Colorado/Wyoming Safeway Workers Accept New Contract

DENVER -- More than 7,000 Colorado and Wyoming Safeway workers have a new four-year contract after a weekend count of mail-in ballots revealed that 65 percent of those who voted did so in favor of settlement. About 45 percent of eligible workers voted.

The vote means that neither Safeway nor Kroger's King Soopers and City Market banners, Colorado's biggest food chains, will face strikes.

"This is a bad contract," said Anna Flynn, a 38-year Denver Safeway veteran and member of the bargaining committee, which counted the votes at United Food and Commercial Workers Local 7 on Saturday. "Workers voted for it because they didn't see any other alternative." According to the union, the proposal drastically reduces wages for new hires, increases health care premiums, slashes health care benefits, and "virtually eliminates" a retiree health care plan.

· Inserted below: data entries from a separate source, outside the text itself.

TaVO5 (space group Cmcm); DFT-LDA; calculated least direct gap 2.31 eV
kieserite-type ZnSeO4·H2O; HSE06 hybrid DFT; calculated least direct gap 5.14 eV
Sn2WO6 (space group P3); HSE06 hybrid DFT; calculated least direct gap 2.07 eV
CdAlCl4 (space group P-1); r2SCAN+D4; calculated least direct gap 3.61 eV
K2Mo3O10 (space group C2/c); HSE06 hybrid DFT; calculated least direct gap 4.82 eV
NaAlVO4F (space group C2/c); HSE06 hybrid DFT; calculated least direct gap 4.94 eV
BiAl2Te2 (space group P-3m1); HSE06 hybrid DFT; calculated least direct gap 0.84 eV
PtUO4 (space group C2/m); HSE06 hybrid DFT; calculated least direct gap 2.13 eV
RbTl3Br4 (space group Im-3m); HSE06 hybrid DFT; calculated least direct gap 2.63 eV
HgSbS2Br (space group C2/m); HSE06+D3; calculated least direct gap 2.10 eV; density 6.41 g/cm³
PdPtGe2Se2 (space group P21); HSE06 hybrid DFT; calculated least direct gap 1.05 eV
ordered GaGe0.5Si0.5S (space group P2_1/m); HSE06 hybrid DFT; calculated least direct gap 1.21 eV; density 3.59 g/cm³; energy above competing phases 37 meV/atom
NaBO2 (space group P6_3/m); r2SCAN meta-GGA; calculated least direct gap 4.50 eV
CsLi4BrCl4 (space group Amm2); HSE06 hybrid DFT; calculated least direct gap 5.90 eV
Li2BaGeSe4 (space group I-42m); HSE06 hybrid DFT; calculated least direct gap 2.27 eV; vs experiment: band gap = 2.4 eV (powder)
Li2PbGeS4 (space group I-42m); HSE06 hybrid DFT; calculated least direct gap 3.09 eV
Computed values

formula, space group, system, functional, result, lab value
TiCo6Ge6 (titanium cobalt germanide), "P6/mmm, No. 191", -3% biaxial strain in the (0001) plane, PBEsol, cell length a 4.812 angstrom; c 7.776 angstrom; volumetric mass density 8.915 g/cm3; mean distance to the closest neighbouring atom 2.417 angstrom; shortest Co nearest-neighbour distance 2.379 angstrom; longest Co bond length in the first coordination shell 2.496 angstrom, -
HfRhGe (hafnium rhodium germanide), "P-62m, No. 189", at 2 GPa, PBEsol, cell length a 6.534 angstrom; c 3.886 angstrom; volumetric mass density 12.28 g/cm3; mean distance to the closest neighbouring atom 2.591 angstrom, "HfRhGe (P-62m) at ambient pressure: a = 6.591, c = 3.882 Å (X-ray powder diffraction)"
GeSi3O8, C2/m, +3% biaxial strain in the (100) plane, PBE, cell length a 8.357 angstrom; lattice constant b 5.665 angstrom; c 4.428 angstrom; volumetric mass density 4.513 g/cm3; mean distance to the closest neighbouring atom 1.820 angstrom; shortest Si nearest-neighbour distance 1.800 angstrom, -
Mn3CrGeO7, P63, -, PBE+U, cell length a 8.093 angstrom; c 5.055 angstrom, -
NbTi3O8 (niobium titanium oxide), "P2/m, No. 10", +1% biaxial strain in the (010) plane, PBEsol, cell length a 4.704 angstrom; lattice constant b 2.933 angstrom; c 9.415 angstrom; volumetric mass density 4.660 g/cm3; mean distance to the closest neighbouring atom 1.968 angstrom; shortest Ti nearest-neighbour distance 1.931 angstrom, -
AuTlSe2 (gold thallium selenide), "I-4m2, No. 119", +0.5% biaxial strain in the (001) plane, r²SCAN, cell length a 3.795 angstrom; c 14.43 angstrom; volumetric mass density 8.936 g/cm3; mean distance to the closest neighbouring atom 2.719 angstrom; shortest Se nearest-neighbour distance 2.519 angstrom; longest Se bond length in the first coordination shell 2.519 angstrom, -
HfTiV2O8 (hafnium titanium vanadium oxide), "P2, No. 3", -, PBE, cell length a 5.430 angstrom; lattice constant b 5.442 angstrom; c 5.566 angstrom; volumetric mass density 5.273 g/cm3; mean distance to the closest neighbouring atom 1.933 angstrom; β (conventional cell) 119.1 degrees, -
La-Cr-Co-Ga compound La2CrCo2Ga5, "Ibam, No. 72", -, PBE, cell length a 10.21 angstrom; lattice constant b 12.78 angstrom; c 5.719 angstrom, -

1. ZrCu₆Al (P4/mmm): DFT (PBEsol) incompressibility 145 GPa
Simulation summary

* trigonal NbSnS2Se2 [#164], indium at the tin position, site fraction 1/4: LDA near-Fermi-level density of states (DOS, window half-width ≈ 0.4 eV) 0.426 states/eV per atom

Calculated properties

| Compound | Space group | Functional | Remark | net magnetization [Bohr magnetons per atom] |
|---|---|---|---|---|
| MnP-type PtGe | Pnma | r²SCAN | - | 0.00 |
| orthorhombic CrRb₂O₄ | Pnma | r²SCAN | - | 0.00 |
| orthorhombic AlNd₃O₆ | Cmc2₁ | r²SCAN | 4f moments left out | 0.00 |
| MgAl2SnAs4 | I-42m | r2SCAN+rVV10 | - | 0.00 |
| rhombohedral Zn₃Co₂Ti₃ | R3̄m | r²SCAN | the magnetic order is undecided | 0.00 |
| Li7Cu5Mn12O32 | R3 | r2SCAN+U | - | 0.57 |
| cubic InNi₂O₄ | Fd3̄m | r²SCAN | - | 0.43 |
| monoclinic MnAs₂Se₄ | C2/m | r2SCAN+rVV10 | - | 0.00 |
| orthorhombic Tl₃Ba₇O₂ | Cmmm | r2SCAN+rVV10 | - | 0.05 |
| tetragonal GaTlTe₂ | I4/mcm | r²SCAN | - | 0.00 |
| orthorhombic MoHfO₄ | Cmmm | r²SCAN | the magnetic order is undecided | 0.33 |
| tetragonal NaZnO₃H₃ | P4₂bc | r2SCAN+rVV10 | - | 0.00 |
| orthorhombic RhTaGe | Pnma | r2SCAN+rVV10 | - | 0.00 |
| triclinic InCd₃AgS₅ | P1 | r²SCAN | - | 0.00 |
| cubic Al₇Cu₁₆Tm₆ | Fm3̄m | r²SCAN | 4f moments left out | 0.00 |
| rhombohedral Ti₂ScN₂ | R3̄m | r²SCAN | - | 0.00 |
| monoclinic FeAsTe | P2₁/c | r2SCAN+rVV10 | - | 0.00 |
| monoclinic Sn₃GeO₅ | P2₁ | r2SCANh | - | 0.00 |
| chalcopyrite GaInP₂ | - | HSE06+D3 | - | 0.00 |
| tetragonal Os₂Hf | I4₁/amd | r2SCAN+rVV10 | - | 0.00 |
| tetragonal Sr₃Ge₂O₇ | I4/mmm | HSE06 | - | 0.00 |
| orthorhombic Ga₇Fe₅Nd | Imm2 | r²SCAN | 4f moments left out | 0.92 |
| CaVO2 | C2/m | r2SCAN+U | the magnetic order is undecided | 0.00 |
| monoclinic FeNa₂F₅ | C2/c | r2SCAN+U | - | 0.00 |
| NaBaB12 | Fm-3m | r²SCAN | - | 0.00 |
| Mg2TaN2 | P-3m1 | r2SCAN+rVV10 | - | 0.00 |
| monoclinic SbO₅P | C2/c | HSE06 | - | 0.00 |
| xenotime TmPO₄ | - | r2SCAN+rVV10 | 4f moments left out | 0.00 |
| tetragonal Cu₂BaAs₂ | I4/mmm | r²SCAN | - | 0.00 |
| cubic AlTaOs₂ | Fm3̄m | r²SCAN | - | 0.00 |
| Cu2CdSnSeS3 | Cm | HSE06+D3 | - | 0.00 |
| Ag2BeSnS4 | I-4 | r2SCAN+rVV10 | - | 0.00 |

Computed values

[HSE06 hybrid DFT] chalcopyrite magnesium silicon phosphide, point defect Nb_{Si}, 1/10 substitution (remark: doubtful): theoretical largest eigenvalue gap in the neighborhood of the Fermi level = 1.390 eV; vs experiment: undoped MgSiP2 (chalcopyrite, I-42d): band gap 2.34 eV (UV-vis-NIR transmittance)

Computed values

* YGaAl₆N₈ [#111], neutral Cu at an interstitial site, 32-atom cell, chemical potentials of the pure elements: AM05 (remark: doubtful: it includes the strain energy of another functional's geometry) defect formation enthalpy ΔHf 5.17 eV
* LaRuIn₅ [#123], neutral Ru self-interstitial, 28-atom cell, chemical potentials of the pure elements: GGA-PBEsol defect formation enthalpy ΔHf 1.07 eV
* MgMnVP₂O₈F₂ [#2], neutral O vacancy (site 4 of 4), 30-atom cell, chemical potentials of the pure elements: GGA-PBEsol defect formation enthalpy ΔHf 4.41 eV
* Mg15Si [P-6m2], neutral Mg vacancy (site 3 of 5), 48-atom cell, Si-rich: r²SCAN defect formation enthalpy ΔHf 0.84 eV
* IrNi₁₄Ga [#38], neutral Ni vacancy (site 6 of 7), 48-atom cell, chemical potentials of the pure elements: GGA-PBEsol defect formation enthalpy ΔHf 1.29 eV
* Ag₆ZnGa₅ [#12], neutral Ga vacancy (next to 6 Ag, 5 Ga and 1 Zn), 36-atom cell, chemical potentials of the pure elements: GGA-PBEsol defect formation enthalpy ΔHf 0.48 eV
* Co₃Ga₃Ge [#166], neutral Co antisite on the Ge site, 28-atom cell, chemical potentials of the pure elements: HSE (remark: doubtful: it includes the strain energy of another functional's geometry) defect formation enthalpy ΔHf -0.46 eV
* Ag₄Al₃ [#1], neutral Ag vacancy (site 3 of 4), 28-site supercell, μ_Al at the Al-rich limit: SevenNet-l3i5 (machine-learned potential) defect formation enthalpy ΔHf 0.52 eV
* Si₃Ge₂Sn [#6], neutral Sn antisite on the Si site (site 3 of 6), 24-atom cell, chemical potentials of the pure elements: r²SCAN defect formation enthalpy ΔHf 0.25 eV
* CsAcSSe [#160], neutral Cu at an interstitial site, 28-atom cell, chemical potentials of the pure elements: r²SCAN defect formation enthalpy ΔHf 2.10 eV
* Mo2VO6 [P42/mnm], neutral O vacancy (site 1 of 2), 36-atom cell, from the pure elements: GGA-PBEsol (remark: doubtful) defect formation enthalpy ΔHf 5.14 eV
* Ti₂Co₄Al₃ [#164], neutral Ti antisite on the Co site (8-fold site), 36-atom cell, chemical potentials of the pure elements: SevenNet-0 (machine-learned potential) defect formation enthalpy ΔHf 1.08 eV
* SrCaMnSe₃ [#63], neutral Se vacancy (6-fold site), 36-atom cell, chemical potentials of the pure elements: HSE (remark: not the ground state; doubtful: it includes the strain energy of another functional's geometry) defect formation enthalpy ΔHf 4.26 eV
* TiMo2TaSi4 [Pmm2], neutral Mo-on-Ti antisite, 32-atom cell, from the pure elements: r²SCAN defect formation enthalpy ΔHf 1.05 eV
* Sc₆AsP₂Sb₃ [#12], neutral O at an interstitial site, 36-atom cell, chemical potentials of the pure elements: r²SCAN defect formation enthalpy ΔHf -1.79 eV
* Zr5Ru6Al [Immm], neutral Ru-on-Zr antisite (site 3 of 3), 24-atom cell, from the pure elements: GGA-PBEsol defect formation enthalpy ΔHf 2.81 eV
Computed values

compound & symmetry & system & method & remark & net spin moment [μB per atom] \\
\hline
BaSrZrMnO6 & F-43m & - & r²SCAN+SOC & not the ground state & 0.30 \\
tetragonal Fe5Al4Si & P4/mmm & (110) surface plane, 8.0 Å thick & BLYP & - & 0.56 \\
orthorhombic Fe5Ni6Cu & Cmmm & (010) surface plane, 5.3 Å thick & DFT (PBEsol) & - & 1.49 \\
monoclinic Pt6Ni2Al & C2/m & - & DFT (PBEsol) & - & 0.10 \\
SrVO3 & P21/m & (010) surface, 7.9 Å film & r²SCAN+D3(BJ)-ATM & - & 0.20 \\
VSnSe4 & C2/m & sheet, 2 layers & rVV10 & - & 0.18 \\
tetragonal Ti3IrCo2 & P4/mmm & - & HSE06 hybrid DFT & - & 0.42 \\
double perovskite La2ZnIrO6 & - & (010) surface plane, 11.5 Å thick & HSE12s & - & 0.10 \\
First-principles data

formula	space group	case	method	remark	result	experimental value
Bi2VAsO8	I-4	-	DFT (PBEsol)	-	mean electron mass 2.25 electron masses	-
AlB5N6	P-62m	+1.5% biaxial strain in the (0001) plane	PBE+D3(BJ)	-	calculated band gap 3.2 eV	-
PbS2Zn	P-6m2	-	optB88-vdW	doubtful	mean electron mass 0.21 electron masses	-
zinc-blende GaSb	F-43m	-	r2SCAN meta-GGA	-	shear modulus (Hill average) 31.87 GPa; Young's modulus (Hill average) 79.39 GPa; elastic constant C11 83.33 GPa; elastic constant C12 36.37 GPa; elastic constant C44 39.10 GPa; Poisson's ratio (Hill average) 0.246	shear modulus 34.2 GPa (isotropic average of measured elastic constants), Young's modulus 88 GPa (zincblende, isotropic polycrystal average), C11 88.39 GPa (single crystal, 298 K), C12 40.4 GPa (ZnS type, single crystal, adiabatic), C44 43.22 GPa (single crystal, 300 K), Poisson's ratio 0.3 (sphalerite)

The Safeway offer is almost identical to the offer King Soopers and City Market employees approved previously.

Safeway spokeswoman Kris Staaf told Progressive Grocer, "The offer maintains affordable health care benefits, a strong pension program, and good wages and promotional opportunities. At the same time, it enables us to reduce our overall operating costs to help us remain competitive."

For the first time, Safeway workers on the Western Slope area of Colorado and Wyoming will get the same deal as workers on the Front Range region of Colorado, which includes Denver. In the past the company has settled with the Western Slope and Wyoming after dealing with the Front Range.

Negotiations between unionized grocery workers in Colorado and Wyoming and Kroger's King Soopers and City Market banners, Safeway, and Albertsons began in mid-July, and a federal mediator was later called in to help advance the talks.

Only the Albertsons contract still remains to be settled.